Book Review: Ghostscape

Title: Ghostscape
Author: Joe Layburn
Genre: historical fiction, children's fiction
My Rating: **
Official Rating: children's fiction
Age Group: 8+

Summary: Aisha is having a hard time adjusting to life in England after fleeing Somalia. The girls at her new school are mean to her, her mother doesn't understand her, and she can't seem to get beyond watching her father die. It's no surprise that she starts seeing things.
Only, is she actually seeing things? Aisha meets a boy, Richard, and realizes the two of them have somehow managed to time travel. As she gets to know him better, Aisha learns how to deal with the bullies at her school. She hopes to save Richard's life but has a hard time finding out what happened to him during the Blitz. The she discovers a story in an old newspaper that details a horrible tragedy. Can she save Richard before it's too late?

Word of Warning
  • Aisha and a girl named Chevon fight more than once, with Chevon saying mean things to Aisha and gets her in trouble for saying things she never did. They get into a cat fight.
  • Aisha faints. She is also clipped by a side mirror and knocked unconscious.
  • There is mention of Aisha's father being shot by a young man wearing a baseball cap backward. She remembers how her father was just one of many casualties.
  • In Richard's time, Germany is bombing England. Aisha discovers that hundreds of people die when a bomb is dropped on a school but other than calling it a tragedy and mentioning that the search for survivors was abandoned and no one knew how many people died, there were no details.
  • People grumble about others (like a snoring old man or someone singing quietly to calm his nerves).
  • Richard uses the word h*** as an exclamation. Many people in England (mostly Richard's time) use the word "bloody" which can be considered swearing.
  • Aisha's mother is very harsh with her. Frustrated, Aisha finally loses it and yells at her mother that she has met a boy and she likes him a lot and he's not Muslim.

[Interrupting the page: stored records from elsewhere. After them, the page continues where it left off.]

Task: estimate the r2SCAN meta-GGA result for BaIr2O6 (P-31m).
Answer: maximum local moment m_max 0.40 μB, saturation magnetization 0.00 T, unsigned degree of spin polarisation at E_F 0.00 % and magnetic energy difference ΔE = E_other − E_FM (lowest-energy other order) -13 meV per magnetic atom

Q: What does r2SCAN+rVV10 give for the strontium lanthanum antimonide SrLa₃Sb₄ (Cmmm)?
A: The bulk modulus B is 50 GPa.

Q: What does DFT (PBEsol) give for Ti2ReNi2Ga (P-3m1)?
A: The elastic shear modulus is 72 GPa and the tensile modulus is 193 GPa.

Q: What does r2SCAN meta-GGA give for Zn2Be3Si5N10 (Pc)?
A: The formation energy from the elements is -1.19 eV/atom.

Q: What does r2SCAN meta-GGA give for Ti₃VReCoO (I4₁md)?
A: The mass per unit volume is 8.29 g/cm³, the cohesive energy of the solid is 5.86 eV/atom and the density of states at the Fermi level is 0.683 per eV per atom.

Task: estimate the r2SCAN meta-GGA result for the barium strontium titanium oxide Ba₂SrTi₂O₇ (I4/mmm).
Answer: formation energy from the elements -3.35 eV/atom

In the lab, Ca2VO4Cl (Pbcm) shows a density of 3.06 g/cm³ (spodiosite type, orthorhombic, directly measured density).
Task: estimate the r2SCAN meta-GGA result for Ca₂VO₄Cl (Pbcm).
Answer: mass per unit volume 3.09 g/cm³, E_hull (compound itself excluded from the hull) -15 meV per atom and cohesive energy of the solid 5.77 eV/atom

Task: estimate the r2SCANh result for Fe₂VAl intermetallic (P4/mmm).
Answer: maximum local moment m_max 2.85 μB and saturation magnetization 0.25 T

Q: What does DFT (PBEsol) give for WRu2Zn (Fm-3m)?
A: The formation energy from the elements is -0.11 eV/atom.

Q: What does r2SCAN+rVV10 give for a (103) slab of Pd₂CuAg intermetallic (P4/mmm)?
A: The surface energy is 1.77 J/m^2.

In experiments on TiSi2 (Fddd), the volume is 14.14 Å³/atom (diffraction).
Q: What does r2SCAN meta-GGA give for C49 titanium disilicide?
A: The mean atomic volume is 14.2 Å3/atom.

Task: estimate the r2SCAN meta-GGA result for the (010) surface of Hf2ZrAlN (Cmcm).
Answer: work function 4.73 eV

Just to bother her mom (it's not true).
  • Richard is invisible to people in Aisha's time. They play tricks on Chevon, throwing things at her (never hitting her) and causing her to think Aisha is a witch.
  • The solution to Aisha's problem with Chevon is the scene where Richard throws things at her and leaves Chevon to believe Aisha is a witch. This isn't exactly the ideal solution to a problem.
My Thoughts
It was a good simple book. I grabbed off a pile of books my sister is going to sell and read it in about an hour. There weren't too many problems with it and it gave a brief glance into the lives of those living in the past, and also those displaced by war today.
In all honesty, my biggest problem with the book was the time line. There is a bit of a mix-up with Aisha changing something in the past, but the change already existing before she does the change. I can't give more details because that would spoil the book, but suffice it to say that for some strange reason it irritated me very much.
Overall: a decent book. I wouldn't buy it and wouldn't read it again, but I don't feel like I wasted an hour of my life either.